Back in college and just after, in my hippier and less materalistic days, I used to like this song by T.R. Kelley called "Downwardly Mobile" (aka Government Cheez)." I can't remember all the lyrics now, but one refrain was, "you gotta pay somebody money to do things you ain't got time to do because you are too busy earning money." It repeated several times over to reinforce the circular logic. The song was all about living a low budget life that focused on valuing time over money. Another lyric said that "time is the one thing you can't buy back." At the time, I found that to be wise advise--do something you love, take off as much time as possible, live low on the food chain, reduce, reuse, etc. I never romanticized poverty the way some of my peers did--I grew up in it, so I had a better idea of the realities than most people--but I never intended to be wealthy, either, and I certainly didn't intend to be a big consumer.
The me of ten years ago would definitely scoff at the today's me--her makeup, her fancy bath products, her mortgage and car loan, and especially her very straight desk job. This was not what my younger self had in mind for us, for sure. So what happened?
A lot of things, I'm sure, but the biggest single one? I started making money. Unexpectedly, mid-grad school, I got a job that paid twice as much as the highest paying job I'd ever had before. So we bought a house. And a new car. And my lifestyle, without me much noticing, changed to accomodate my income. I'd been on my way to a class change since college, based on my educatio, but when I actually started having the income to match, it was complete. I took my place, unwittingly, maybe, but fully, in the American middle class.
The extent to which this has happened has been driven home this week, as Mark and I have been deciding who to hire to work on our house. We aren't just hiring someone to do the work we aren't qualified to do, like some electrical repair and intalling carpet, but to do the work we are, like cleaning up the landscape and painting. We're not hiring expertise; we're hiring labor. We're paying someone else to do something we could do ourselves, and it is a better economic argument for us to do so, as our labor (mine, in particular) is worth far more per hour than the labor of our painters and landscapers.

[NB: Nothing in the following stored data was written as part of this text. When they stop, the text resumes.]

Computed values

r2SCAN+rVV10 run on Rb3MnNp2Te6 [C2/m, #12] finished: theoretical bandgap energy = 0.00 eV
r2SCAN+rVV10 run on RbY3Ag2Te6 [C2/m] finished: mean net atomic charge of Rb from Bader analysis = 0.78 e, mean net atomic charge of Ag from Bader analysis = 0.07 e, mean net atomic charge of Y from Bader analysis = 1.86 e, mean net atomic charge of Te from Bader analysis = -1.08 e
r2SCAN run on YbCoGa5 [P4/mmm, #123] finished: bulk modulus B = 92 GPa
r2SCAN run on K2AgS8O26 [P-1] finished: mean Bader atomic volume of potassium = 20.2 Å³, mean Bader atomic volume of silver = 18.6 Å³, mean Bader atomic volume of sulfur = 4.1 Å³, mean Bader atomic volume of oxygen = 16.8 Å³
r2SCAN run on Cu2Al2SeS3 [C2, #5] finished: me* = 0.28 m0
r2SCAN+rVV10 run on BaCdGeSe4 [Ama2] finished: mh* (∥ b) = 0.63 m0, hole mass along the a-axis = 1.2 m0, effective mass of holes in the c direction = 1.3 m0
r2SCAN run on GdRuO3 perovskite finished: Gd 5d orbital occupancy per atom = 1.2, VBM-referenced center of mass of the occupied Gd 5d partial DOS = -5.09 eV, Gd 4f orbital occupancy per atom = 7.1, VBM-referenced center of mass of the occupied Gd 4f partial DOS = -4.25 eV, Ru 4d orbital occupancy per atom = 6.3, VBM-referenced center of mass of the occupied Ru 4d partial DOS = -2.75 eV
r2SCAN+U run on Zn2CoPoO6 [C2/c] finished: average on-site plus induced spin moment μs per Co = 3 μ_B
HSE06 run on La3AsO7 [Cmcm, #63] finished: theoretical minimum direct band gap = 4.20 eV, theoretical band gap including spin-orbit coupling = 4.09 eV
r2SCAN run on BiAm3O3 [C2/m, #12] finished: plasma energy = 2.17 eV, rms electron group velocity at EF = 2.48 ×10⁵ m/s, figure of merit ρ0λ = 45.3 ×10⁻¹⁶ Ω m², ωp,min = 0.69 eV, plasma frequency along the direction where it is highest = 3.61 eV, figure of merit ρλ along the optimal transport axis = 22.0 ×10⁻¹⁶ Ω m²
r2SCAN run on La3Ir3Ga8 [Immm, #71] finished: formation enthalpy = -0.71 eV atom⁻¹
r2SCAN+U shifted to the HSE06 gap run on manganese(IV) selenite [P2_1/c, #14] finished: direct absorption onset at α = 1 μm⁻¹ = 3.33 eV, theoretical onset–gap separation (E_onset − E_gap) = 0.30 eV, direct absorption onset at α = 10 μm⁻¹ = 3.76 eV, absorption coefficient at 589 nm from direct transitions = 0.00 per μm, photovoltaic efficiency limit of a 0.5 μm film from direct optical transitions = 2.1 %
r2SCAN run on Pd3Cu3B [Fd-3m] (remark: metallic, and in good metals electrons carry most of the heat) finished: B/G = 3.20, longitudinal sound velocity = 5.12 km/s, transverse elastic wave velocity vt = 2.41 km/s, average speed of sound = 2.71 km/s, θD = 349 K, κph,min = 1.0 W/mK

Just typing that makes my heart hurt. Ladies and gentlemen, I have become The Man.
It is information I'm not quite sure what to do with. On one hand, I am glad I'm not painting and landscaping in 100+ heat. And I recognize that I have put quite a bit of time and money into developing the skill set that allows my labor to be worth enough that hiring someone to do those things for me is feasible. But I also recognize that my time and money aren't the only reasons I'm here and not painting or weeding--it also has to do with luck. The luck of being born white and an American citizen. The luck of being born into a supportive family. The luck of being born without physical or cognitive obstacles to overcome. None of those things have anything to do with my effort. None of those are things I "deserve," they are just things I got. Given that, how can it possibly be right for me to make more sitting at a desk than the men who are sweating at my house are making from me?